The record in this case contains no indication that the trial court interfered with Barr’s representation of Cruz, or that the trial court replaced Barr with Dedrick as Cruz’s appointed counsel over Cruz’s objection or for an improper reason.  Cruz has therefore failed to overcome the presumption of regularity in the trial court’s proceedings.  See Lee, 39 S.W.3d at 375; Dusenberry, 915 S.W.2d at 949.  We cannot conclude that the trial court deprived Cruz of his Sixth Amendment right to defense counsel of his choice because the record contains no evidence that the trial court replaced Barr with Dedrick without a principled reason to justify the replacement.  See Light, 15 S.W.3d at 107; Wilson, 716 S.W.2d at 956; Murphy, 95 S.W.3d at 320; Lee, 39 S.W.3d at 375; see also Gonzalez-Lopez, 126 S. Ct. at 2561; Buntion, 827 S.W.2d at 949; Stearnes, 780 S.W.2d at 221–22.

Conclusion

          We hold that (1) Cruz has failed to demonstrate that his guilty plea was involuntary, and (2) that the record contains no evidence that the trial court violated Cruz’s right to defense counsel of his choice.  We therefore affirm the judgment of the trial court. 

 

 

                                                                             Jane Bland

                                                                             Justice

 

Panel consists of Chief Justice Radack and Justices Alcala and Bland.

Do not publish.  See Tex. R. App. P. 47.2(b).



[1] The trial court established that Cruz read and understood the written admonishments and waivers that he signed.  See Edwards v. State, 921 S.W.2d 477, 479 (Tex. App.—Houston [1st Dist.] 1996, no pet.); Gonzales v. State, 899 S.W.2d 819, 821 (Tex.
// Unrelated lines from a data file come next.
According to r²SCAN+SOC, BaCuGaSn2 (I4mm) has a formation energy of -0.45 eV atom⁻¹.
According to SevenNet-0 (machine-learned potential), InTlBi2 (I-42d) has a formation energy of 0.09 eV atom⁻¹.
According to PET-OMat-S (machine-learned potential), Mo3 Pt2 Rh1 (P4/mmm) has a formation energy of -0.25 eV atom⁻¹.
According to BLYP, Ir1 Mo4 Rh3 (I4/mmm) (remark: doubtful: it includes the strain energy of another functional's geometry) has a formation energy of -0.17 eV atom⁻¹.
According to BEEF-vdW, Hf2Ti3VN6 (P-3m1) has a formation energy of -1.51 eV atom⁻¹.
At the r²SCAN level, N3 Nb1 Ti1 Zr1 (Imm2) shows a formation energy of -1.65 eV atom⁻¹.
At the PET-OMat-S (machine-learned potential) level, Fe1 Pt5 (Cmmm) shows a formation energy of -0.16 eV atom⁻¹.
At the SevenNet-0 (machine-learned potential) level, K2Rb2SeSO6 (P3m1) shows a formation energy of -1.63 eV atom⁻¹.
According to HSE06, Au4Si (I-42m) has a formation energy of -0.02 eV atom⁻¹.
At the PBEsol level, Ag1 Au1 Rb2 Te2 (P-6m2) shows a formation energy of -0.62 eV atom⁻¹.
According to r²SCAN, As1 Nb1 Ru1 (F-43m) has a formation energy of -0.61 eV atom⁻¹.
At the r²SCAN level, Ni1 Te1 Zn1 (F-43m) shows a formation energy of -0.19 eV atom⁻¹.
According to PBEsol, At1 Au1 (F-43m) has a formation energy of 0.05 eV atom⁻¹.
According to MACE-MPA-0 (machine-learned potential), Ge2 Pt6 S1 (P-62m) (remark: doubtful: it relaxed to a cell whose proportions differ from the given one's by over 8%) has a formation energy of -0.14 eV atom⁻¹.
According to HSE06, Au1 Br1 Cs2 (R3m) has a formation energy of -1.09 eV atom⁻¹.
According to PBEsol, Ge1 O4 Sr3 (Amm2) has a formation energy of -2.45 eV atom⁻¹.
At the r²SCAN level, YLuV2O8 (I-4) shows a formation energy of -3.25 eV atom⁻¹.
At the MACE-MPA-0 (machine-learned potential) level, B2 C2 Lu1 (P4/mbm) shows a formation energy of -0.50 eV atom⁻¹.
According to PBEsol, Cu2 P2 Y1 (P-3m1) has a formation energy of -0.78 eV atom⁻¹.
According to LDA, Pt1 W2 (I4/mcm) (remark: doubtful: it includes the strain energy of another functional's geometry) has a formation energy of 0.13 eV atom⁻¹.
At the AM05 level, VRuCoSi3 (R3m) (remark: doubtful: it includes the strain energy of another functional's geometry) shows a formation energy of -0.39 eV atom⁻¹.
According to HSE06, Hf3V3C5N (P4/mmm) (remark: doubtful) has a formation energy of -0.75 eV atom⁻¹.
According to HSE06, Al2 In1 Mn1 (I4/mmm) has a formation energy of 0.05 eV atom⁻¹.
At the PET-OMat-S (machine-learned potential) level, Br4 Cl2 Cs2 Te1 (I4/mmm) shows a formation energy of -1.34 eV atom⁻¹.
At the PET-OMat-S+D3(BJ) (machine-learned potential) level, I1 Li1 Mg1 Te1 (R3m) shows a formation energy of -1.09 eV atom⁻¹.
At the r²SCAN level, Rh4 Ta3 V1 (I4/mmm) shows a formation energy of -0.46 eV atom⁻¹.
According to HSE06, Ge2 Ni1 Y1 Zn1 (I-4m2) has a formation energy of -0.62 eV atom⁻¹.
At the PET-OMat-S (machine-learned potential) level, Ga1 In3 N5 Sc1 (R3m) shows a formation energy of -0.37 eV atom⁻¹.
According to HSE06, SrCaSi (F-43m) has a formation energy of -0.42 eV atom⁻¹.
According to r²SCAN, Pt4SeS3 (I-42m) has a formation energy of -0.49 eV atom⁻¹.
At the PET-OMat-S+D3(BJ) (machine-learned potential) level, Sc1 Si1 Te3 (P-31m) shows a formation energy of -0.67 eV atom⁻¹.
At the LDA level, CaMgAg (I4mm) shows a formation energy of -0.23 eV atom⁻¹.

App.—Fort Worth 1995, pet. ref’d).  The court also made the following written statement on Cruz’s guilty plea:

 

This document was executed by the defendant, his attorney, and the attorney representing the State, and then filed with the papers of the case.  The defendant then came before me and I approved the above and the defendant entered a plea of guilty.  After I admonished the defendant of the consequences of his plea, I ascertained that he entered it knowingly and voluntarily after discussing the case with his attorney.  It appears that the defendant is mentally competent and the plea is free and voluntary.  I find that the defendant’s attorney is competent and has effectively represented the defendant in this case.  I informed the defendant that I would not exceed the agreed recommendation as to punishment.